Copy out the records again. Change nothing.

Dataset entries
━━━━

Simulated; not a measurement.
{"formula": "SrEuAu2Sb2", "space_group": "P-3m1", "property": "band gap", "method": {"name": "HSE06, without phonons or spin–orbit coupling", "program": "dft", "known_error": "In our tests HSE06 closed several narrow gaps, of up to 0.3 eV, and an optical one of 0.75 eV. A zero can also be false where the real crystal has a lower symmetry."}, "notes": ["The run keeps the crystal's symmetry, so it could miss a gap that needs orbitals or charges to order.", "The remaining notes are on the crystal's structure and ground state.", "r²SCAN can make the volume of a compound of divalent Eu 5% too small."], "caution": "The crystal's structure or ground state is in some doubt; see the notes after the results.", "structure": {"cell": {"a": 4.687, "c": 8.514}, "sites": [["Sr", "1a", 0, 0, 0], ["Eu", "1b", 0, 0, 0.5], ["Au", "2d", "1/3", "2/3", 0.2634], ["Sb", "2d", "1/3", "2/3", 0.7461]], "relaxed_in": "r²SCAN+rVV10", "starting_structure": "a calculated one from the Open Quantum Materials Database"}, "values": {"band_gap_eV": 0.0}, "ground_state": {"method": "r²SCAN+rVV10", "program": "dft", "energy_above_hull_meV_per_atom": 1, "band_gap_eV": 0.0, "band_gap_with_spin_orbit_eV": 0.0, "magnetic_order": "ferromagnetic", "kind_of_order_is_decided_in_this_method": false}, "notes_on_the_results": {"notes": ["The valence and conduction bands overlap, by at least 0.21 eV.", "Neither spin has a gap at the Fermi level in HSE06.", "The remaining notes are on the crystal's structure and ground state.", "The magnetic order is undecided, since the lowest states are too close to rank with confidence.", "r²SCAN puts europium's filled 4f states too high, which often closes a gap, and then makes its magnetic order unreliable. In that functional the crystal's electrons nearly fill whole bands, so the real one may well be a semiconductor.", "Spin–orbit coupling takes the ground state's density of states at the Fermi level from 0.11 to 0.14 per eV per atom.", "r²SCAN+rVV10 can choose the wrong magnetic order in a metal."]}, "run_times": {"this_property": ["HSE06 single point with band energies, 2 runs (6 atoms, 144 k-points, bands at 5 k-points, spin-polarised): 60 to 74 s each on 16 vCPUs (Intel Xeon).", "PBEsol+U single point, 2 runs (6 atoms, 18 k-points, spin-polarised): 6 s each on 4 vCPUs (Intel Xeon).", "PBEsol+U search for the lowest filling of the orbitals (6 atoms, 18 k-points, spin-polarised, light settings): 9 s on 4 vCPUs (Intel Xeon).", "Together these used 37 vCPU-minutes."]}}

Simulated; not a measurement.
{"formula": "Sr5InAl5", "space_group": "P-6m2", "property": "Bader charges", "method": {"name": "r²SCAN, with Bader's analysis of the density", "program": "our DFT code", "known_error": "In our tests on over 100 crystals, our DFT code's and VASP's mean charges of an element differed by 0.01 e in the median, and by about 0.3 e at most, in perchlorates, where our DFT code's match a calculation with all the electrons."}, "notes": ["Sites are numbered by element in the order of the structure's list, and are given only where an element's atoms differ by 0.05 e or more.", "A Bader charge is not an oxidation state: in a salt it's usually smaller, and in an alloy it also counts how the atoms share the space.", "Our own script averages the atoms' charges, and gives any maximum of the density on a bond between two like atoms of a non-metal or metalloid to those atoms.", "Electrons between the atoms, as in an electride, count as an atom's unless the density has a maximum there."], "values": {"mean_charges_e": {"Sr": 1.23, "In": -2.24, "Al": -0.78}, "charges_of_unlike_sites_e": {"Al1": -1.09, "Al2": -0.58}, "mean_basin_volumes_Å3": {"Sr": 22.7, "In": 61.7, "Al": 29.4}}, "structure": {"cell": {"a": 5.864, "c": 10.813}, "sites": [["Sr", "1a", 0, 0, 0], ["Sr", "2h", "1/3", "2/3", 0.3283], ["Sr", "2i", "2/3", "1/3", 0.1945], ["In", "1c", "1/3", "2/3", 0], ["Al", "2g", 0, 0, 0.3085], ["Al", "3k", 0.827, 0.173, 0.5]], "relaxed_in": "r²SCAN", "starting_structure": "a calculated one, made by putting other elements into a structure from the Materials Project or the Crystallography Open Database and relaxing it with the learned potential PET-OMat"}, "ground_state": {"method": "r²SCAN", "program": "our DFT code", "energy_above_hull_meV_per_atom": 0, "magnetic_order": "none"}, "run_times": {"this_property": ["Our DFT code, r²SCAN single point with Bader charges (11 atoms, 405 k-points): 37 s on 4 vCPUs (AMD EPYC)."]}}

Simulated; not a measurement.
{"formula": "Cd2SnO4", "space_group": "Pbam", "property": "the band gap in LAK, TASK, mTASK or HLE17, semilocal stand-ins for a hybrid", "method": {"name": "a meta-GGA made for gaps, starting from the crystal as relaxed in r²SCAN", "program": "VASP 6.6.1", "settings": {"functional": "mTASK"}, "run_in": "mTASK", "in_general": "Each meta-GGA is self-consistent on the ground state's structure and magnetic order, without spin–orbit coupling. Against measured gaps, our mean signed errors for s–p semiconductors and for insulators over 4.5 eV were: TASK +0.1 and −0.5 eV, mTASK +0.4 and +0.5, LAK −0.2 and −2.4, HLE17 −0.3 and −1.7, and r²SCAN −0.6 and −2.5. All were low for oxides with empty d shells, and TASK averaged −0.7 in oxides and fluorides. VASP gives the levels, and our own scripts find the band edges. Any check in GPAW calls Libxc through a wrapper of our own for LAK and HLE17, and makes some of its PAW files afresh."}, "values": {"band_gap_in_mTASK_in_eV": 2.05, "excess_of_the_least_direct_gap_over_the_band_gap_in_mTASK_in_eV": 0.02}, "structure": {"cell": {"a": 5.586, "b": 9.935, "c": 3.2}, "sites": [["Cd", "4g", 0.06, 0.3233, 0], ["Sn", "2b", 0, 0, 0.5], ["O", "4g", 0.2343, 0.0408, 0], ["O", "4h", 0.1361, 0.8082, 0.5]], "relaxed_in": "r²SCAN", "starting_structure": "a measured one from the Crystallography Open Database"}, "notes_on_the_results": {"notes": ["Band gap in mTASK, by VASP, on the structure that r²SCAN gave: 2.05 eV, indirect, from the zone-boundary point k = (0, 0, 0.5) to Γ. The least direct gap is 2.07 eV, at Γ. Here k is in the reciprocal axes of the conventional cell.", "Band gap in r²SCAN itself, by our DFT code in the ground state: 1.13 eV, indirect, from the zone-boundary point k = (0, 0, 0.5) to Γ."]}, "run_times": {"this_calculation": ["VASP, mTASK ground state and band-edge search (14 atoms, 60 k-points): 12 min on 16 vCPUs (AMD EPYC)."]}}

━━━━

• [Finished task]:
Simulated; not a measurement.
{"formula": "SrEuAu2Sb2", "space_group": "P-3m1", "property": "band gap", "method": {"name": "HSE06, without phonons or spin–orbit coupling", "program": "dft", "known_error": "In our tests HSE06 closed several narrow gaps, of up to 0.3 eV, and an optical one of 0.75 eV. A zero can also be false where the real crystal has a lower symmetry."}, "notes": ["The run keeps the crystal's symmetry, so it could miss a gap that needs orbitals or charges to order.", "The remaining notes are on the crystal's structure and ground state.", "r²SCAN can make the volume of a compound of divalent Eu 5% too small."], "caution": "The crystal's structure or ground state is in some doubt; see the notes after the results.", "structure": {"cell": {"a": 4.687, "c": 8.514}, "sites": [["Sr", "1a", 0, 0, 0], ["Eu", "1b", 0, 0, 0.5], ["Au", "2d", "1/3", "2/3", 0.2634], ["Sb", "2d", "1/3", "2/3", 0.7461]], "relaxed_in": "r²SCAN+rVV10", "starting_structure": "a calculated one from the Open Quantum Materials Database"}, "values": {"band_gap_eV": 0.0}, "ground_state": {"method": "r²SCAN+rVV10", "program": "dft", "energy_above_hull_meV_per_atom": 1, "band_gap_eV": 0.0, "band_gap_with_spin_orbit_eV": 0.0, "magnetic_order": "ferromagnetic", "kind_of_order_is_decided_in_this_method": false}, "notes_on_the_results": {"notes": ["The valence and conduction bands overlap, by at least 0.21 eV.", "Neither spin has a gap at the Fermi level in HSE06.", "The remaining notes are on the crystal's structure and ground state.", "The magnetic order is undecided, since the lowest states are too close to rank with confidence.", "r²SCAN puts europium's filled 4f states too high, which often closes a gap, and then makes its magnetic order unreliable. In that functional the crystal's electrons nearly fill whole bands, so the real one may well be a semiconductor.", "Spin–orbit coupling takes the ground state's density of states at the Fermi level from 0.11 to 0.14 per eV per atom.", "r²SCAN+rVV10 can choose the wrong magnetic order in a metal."]}, "run_times": {"this_property": ["HSE06 single point with band energies, 2 runs (6 atoms, 144 k-points, bands at 5 k-points, spin-polarised): 60 to 74 s each on 16 vCPUs (Intel Xeon).", "PBEsol+U single point, 2 runs (6 atoms, 18 k-points, spin-polarised): 6 s each on 4 vCPUs (Intel Xeon).", "PBEsol+U search for the lowest filling of the orbitals (6 atoms, 18 k-points, spin-polarised, light settings): 9 s on 4 vCPUs (Intel Xeon).", "Together these used 37 vCPU-minutes."]}}

Simulated; not a measurement.
{"formula": "Sr5InAl5", "space_group": "P-6m2", "property": "Bader charges", "method": {"name": "r²SCAN, with Bader's analysis of the density", "program": "our DFT code", "known_error": "In our tests on over 100 crystals, our DFT code's and VASP's mean charges of an element differed by 0.01 e in the median, and by about 0.3 e at most, in perchlorates, where our DFT code's match a calculation with all the electrons."}, "notes": ["Sites are numbered by element in the order of the structure's list, and are given only where an element's atoms differ by 0.05 e or more.", "A Bader charge is not an oxidation state: in a salt it's usually smaller, and in an alloy it also counts how the atoms share the space.", "Our own script averages the atoms' charges, and gives any maximum of the density on a bond between two like atoms of a non-metal or metalloid to those atoms.", "Electrons between the atoms, as in an electride, count as an atom's unless the density has a maximum there."], "values": {"mean_charges_e": {"Sr": 1.23, "In": -2.24, "Al": -0.78}, "charges_of_unlike_sites_e": {"Al1": -1.09, "Al2": -0.58}, "mean_basin_volumes_Å3": {"Sr": 22.7, "In": 61.7, "Al": 29.4}}, "structure": {"cell": {"a": 5.864, "c": 10.813}, "sites": [["Sr", "1a", 0, 0, 0], ["Sr", "2h", "1/3", "2/3", 0.3283], ["Sr", "2i", "2/3", "1/3", 0.1945], ["In", "1c", "1/3", "2/3", 0], ["Al", "2g", 0, 0, 0.3085], ["Al", "3k", 0.827, 0.173, 0.5]], "relaxed_in": "r²SCAN", "starting_structure": "a calculated one, made by putting other elements into a structure from the Materials Project or the Crystallography Open Database and relaxing it with the learned potential PET-OMat"}, "ground_state": {"method": "r²SCAN", "program": "our DFT code", "energy_above_hull_meV_per_atom": 0, "magnetic_order": "none"}, "run_times": {"this_property": ["Our DFT code, r²SCAN single point with Bader charges (11 atoms, 405 k-points): 37 s on 4 vCPUs (AMD EPYC)."]}}

Simulated; not a measurement.
{"formula": "Cd2SnO4", "space_group": "Pbam", "property": "the band gap in LAK, TASK, mTASK or HLE17, semilocal stand-ins for a hybrid", "method": {"name": "a meta-GGA made for gaps, starting from the crystal as relaxed in r²SCAN", "program": "VASP 6.6.1", "settings": {"functional": "mTASK"}, "run_in": "mTASK", "in_general": "Each meta-GGA is self-consistent on the ground state's structure and magnetic order, without spin–orbit coupling. Against measured gaps, our mean signed errors for s–p semiconductors and for insulators over 4.5 eV were: TASK +0.1 and −0.5 eV, mTASK +0.4 and +0.5, LAK −0.2 and −2.4, HLE17 −0.3 and −1.7, and r²SCAN −0.6 and −2.5. All were low for oxides with empty d shells, and TASK averaged −0.7 in oxides and fluorides. VASP gives the levels, and our own scripts find the band edges. Any check in GPAW calls Libxc through a wrapper of our own for LAK and HLE17, and makes some of its PAW files afresh."}, "values": {"band_gap_in_mTASK_in_eV": 2.05, "excess_of_the_least_direct_gap_over_the_band_gap_in_mTASK_in_eV": 0.02}, "structure": {"cell": {"a": 5.586, "b": 9.935, "c": 3.2}, "sites": [["Cd", "4g", 0.06, 0.3233, 0], ["Sn", "2b", 0, 0, 0.5], ["O", "4g", 0.2343, 0.0408, 0], ["O", "4h", 0.1361, 0.8082, 0.5]], "relaxed_in": "r²SCAN", "starting_structure": "a measured one from the Crystallography Open Database"}, "notes_on_the_results": {"notes": ["Band gap in mTASK, by VASP, on the structure that r²SCAN gave: 2.05 eV, indirect, from the zone-boundary point k = (0, 0, 0.5) to Γ. The least direct gap is 2.07 eV, at Γ. Here k is in the reciprocal axes of the conventional cell.", "Band gap in r²SCAN itself, by our DFT code in the ground state: 1.13 eV, indirect, from the zone-boundary point k = (0, 0, 0.5) to Γ."]}, "run_times": {"this_calculation": ["VASP, mTASK ground state and band-edge search (14 atoms, 60 k-points): 12 min on 16 vCPUs (AMD EPYC)."]}}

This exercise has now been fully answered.